I Guess No One Wanted to Talk to Belichick About the Dolphins
So I guess “We’re working on Miami” is the long awaited sequel to “We’re onto Cincinnati”? It’s sort of a recycled, slightly tweaked version of an earlier hit. Like when Steely Dan wrote “Rikki Don’t Lose That Number” and Phil Collins did “Billy Don’t You Lose My Number.” Or how John Mellencamp took an old standard like “I Fought the Law and the Law Won” and wrote “I Fight Authority and Authority Always Wins” and hoped no one would notice. But you can’t really plagiarize yourself, so let’s agree it’s like Pat Benetar doing “Love is a Battlefield” and then mining gold out of “Sex is a Weapon.” But I’m getting away from my point.
My main point is, I’ve said it before and I’ll say it now, is that of all of Bill Belichick’s superpowers, none compares to his ability to defuse a situation. To take a raging controversy and let all the air out of it (pun intended). He’s quite simply the best there has ever been at it, in any walk of life. If he wasn’t born to be a football coach, he could be serving his country as the greatest spokesman the White House has ever seen.
Reporter: “Mr. Secretary, the President was clearly seen snorting cocaine and waving a pistol around in the Rose Garden while violently dragging his gay lover onto Marine One and then tossing his body out at the end of a rope above the National Mall like F. Murray Abraham in ‘Scarface.’ How do you explain his behavior?”
Press Secretary Belichick: “I’m not going to get into the specifics of yesterday. The economy is strong. The quarterly job numbers are good. We’re looking forward to the G7 Summmit.” [snnnooorrrk]
Better yet, there’s not a man among us who couldn’t use these skills in the middle of a nasty argument when he’s totally in the wrong.
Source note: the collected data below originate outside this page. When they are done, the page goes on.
Formula & Space group & Method & Volume [Å³ per atom] \\
\hline
CsHgSbSe3 & #36 & LDA & 29.7 \\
Calculated properties

- hafnium diselenide (space group R3̄m): HSE06 computed band gap E_g 1.1 eV; vs lab value: HfSe2 (CdI2 type, P-3m1): band gap 1.13 eV (indirect, optical absorption)
- K₂AgPS₄ (space group I4̄), gap: HSE06, wavelength: 1064, thickness: 500: r2SCAN computed E_P at the smallest direct gap 0.18 eV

First-principles data

[PET-OMat-S (machine-learned potential)] (100) VCoSi surface in Pnma, 5.9 Å film: specific surface energy = 3.03 J m⁻²
[PBEsol] (001) orthorhombic perovskite MgGeO3 surface, 9.9 Å film: specific surface energy = 1.39 J m⁻²
[PBE] AgCuNiSn in F-43m, (110) surface, 8.9 Å film: specific surface energy = 0.72 J m⁻²
[rev-vdW-DF2] (100) ScTaB2 surface in Pmn21, 9.4 Å film (remark: doubtful: it includes the strain energy of another functional's geometry): specific surface energy = 2.91 J m⁻²
[LDA] (101) CoNiSi4 surface in P4/mmm, 9.3 Å film (remark: doubtful: it includes the strain energy of another functional's geometry): specific surface energy = 1.63 J m⁻²
[PBE] (100) tetragonal GeO2 surface, 11.2 Å film: specific surface energy = 0.79 J m⁻²
[PBEsol] (110) fcc Cs surface, 8.1 Å film: specific surface energy = 0.08 J m⁻²
[PET-MAD-S 1.6 (machine-learned potential)] (10-10) hexagonal CdSe surface, 7.5 Å film: specific surface energy = 0.32 J m⁻²
[PBEsol] wolframite-type ScTaO4 in P2/c, (001) surface, 10.2 Å film: specific surface energy = 1.44 J m⁻²
[WC] (0001) α-Ti2O3 surface, 4.6 Å film: specific surface energy = 1.40 J m⁻²
[PET-OMAD-S (machine-learned potential)] (010) SnGeS2 surface in Cm, 7.9 Å film: specific surface energy = 0.24 J m⁻²
[PBE] (001) rock salt LaSb surface, 9.8 Å film: specific surface energy = 0.49 J m⁻²
[r2SCAN+SOC] (11-20) CdHgS2 surface in R3m, 10.5 Å film (remark: doubtful: it includes the strain energy of another functional's geometry): specific surface energy = 0.35 J m⁻²
[PBE] (11-20) TiGeCSi surface in P3m1, 7.3 Å film (remark: doubtful: it includes the strain energy of another functional's geometry): specific surface energy = 0.84 J m⁻²
[revPBE] (100) KLaPdO3 surface in C2/m, 19.6 Å film (remark: doubtful: it includes the strain energy of another functional's geometry): specific surface energy = 0.40 J m⁻²
[MACE-MPA-0 (machine-learned potential)] (11-20) La2WO6 surface in R-3, 12.8 Å film: specific surface energy = 0.79 J m⁻²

{"formula": "orthorhombic W2Ti3V3Si8", "sg": "#25", "xc": "DFT-r2SCAN", "length of lattice vector a [Å]": 2.983, "unit-cell edge length b [Å]": 7.924, "c [Å]": 9.506}
{"formula": "rhombohedral Cs4ZnAs2", "sg": "#166", "xc": "DFT-r2SCAN", "length of lattice vector a [Å]": 6.275, "c [Å]": 28.29}
{"formula": "D03-ordered triiron aluminide", "case": "Mg on the Al site (Mg_Al), on 1 of 8 sublattice sites", "xc": "DFT-PBEsol", "length of lattice vector a [Å]": 5.678, "doped-site bond distance d_avg, averaged over the 8 nearest neighbours [Å]": 2.493, "ΔV_atom/V_atom [%]": 0.966}
{"formula": "trigonal MoMnGaC", "sg": "#164", "case": "Sn on the Ga site (Sn_Ga), on 1 of 8 sublattice sites", "xc": "DFT-PBEsol", "length of lattice vector a [Å]": 2.965, "c [Å]": 12.71, "doped-site bond distance d_avg, averaged over the 12 nearest neighbours [Å]": 2.850, "ΔV_atom/V_atom [%]": 1.390}
{"formula": "Cd5HgSe3Te3", "sg": "P3m1", "xc": "DFT-HSE06", "length of lattice vector a [Å]": 4.496, "c [Å]": 22.05}
{"formula": "NiCuTe", "sg": "F-43m", "xc": "DFT-r2SCAN", "length of lattice vector a [Å]": 5.826}
{"formula": "trigonal TaNbSi3C5", "sg": "#156", "case": "Hf on the Ta site (Hf_Ta), on 1 of 4 sublattice sites", "xc": "DFT-r2SCAN", "length of lattice vector a [Å]": 3.197, "c [Å]": 13.54, "doped-site bond distance d_avg, averaged over the 4 nearest neighbours [Å]": 2.111, "ΔV_atom/V_atom [%]": 0.579}
{"formula": "tetragonal Ni2AuZn", "sg": "#123", "xc": "DFT-r2SCAN", "length of lattice vector a [Å]": 3.761, "c [Å]": 3.627}
{"formula": "1T-niobium disulfide", "case": "vanadium on the Nb site, on 1 of 9 sublattice sites", "xc": "r2SCAN+D3(BJ)", "length of lattice vector a [Å]": 3.374, "c [Å]": 5.862, "doped-site bond distance d_avg, averaged over the 6 nearest neighbours [Å]": 2.437, "ΔV_atom/V_atom [%]": 0.004}
{"formula": "monoclinic MoNiB2", "sg": "#11", "xc": "DFT-r2SCAN", "length of lattice vector a [Å]": 3.688, "unit-cell edge length b [Å]": 3.033, "c [Å]": 6.609, "mass density [g/cc]": 7.977, "mean distance to the closest neighbouring atom [Å]": 1.973, "∠(a, c) of the conventional cell [degrees]": 97.03}
{"formula": "L21 NbCo2Al", "case": "Cu on the Co site (Cu_Co), 25% Cu substitution", "xc": "DFT-r2SCAN", "length of lattice vector a [Å]": 5.969, "doped-site bond distance d_avg, averaged over the 8 nearest neighbours [Å]": 2.593, "ΔV_atom/V_atom [%]": 1.715}
{"formula": "CaSnO3", "sg": "Pnma", "case": "Fe substituting for Sn, 1 in 8", "xc": "DFT-r2SCAN", "length of lattice vector a [Å]": 5.671, "unit-cell edge length b [Å]": 7.822, "c [Å]": 5.493, "doped-site bond distance d_avg, averaged over the 6 nearest neighbours [Å]": 1.966, "ΔV_atom/V_atom [%]": -1.517}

You’ve totalled the car? You lost all the money in the savings account on college football? She’s found porn on your phone? Distract. Deflect. Focus on the positives. Point out the parts of the car that aren’t wrecked. Mention the money you didn’t take out of checking. How about all the texts you’ve gotten that aren’t bewb shots sent to you by the girl you used to date and still stay in touch with? This is a masterful performance and one we should all try to learn from.
I mean, give the man credit. He tried. He came out firing on no cylinders. Tried to lull the room to sleep with all that talk about how great the Dolphins are. B-Flo and his coaching staff. The tight ends. Backs. Receivers. Christian Wilkins. Somehow though, he just couldn’t get the conversation to linger on Miami’s outstanding kicking game by the uncooperative media horde.
Still, try as they might, they couldn’t make the man crack. He’s unbreakable. He’s got a will made out of the same material as Thor’s hammer, forged by giant dwarves from a special metal made from the heart of a dying star. Spygate couldn’t get him to let his guard down. Neither could Deflategate. The Tim Tebow media circus was powerless against his defenses. Hell, he handled Aaron Hernandez. A little thing like the most controversial sports figure of 2019 involved in a major blowup three days after walking in the door should be child’s play for him. And it was. Thank god for him and his mastery of these situations. I just wish like hell we didn’t need them so often.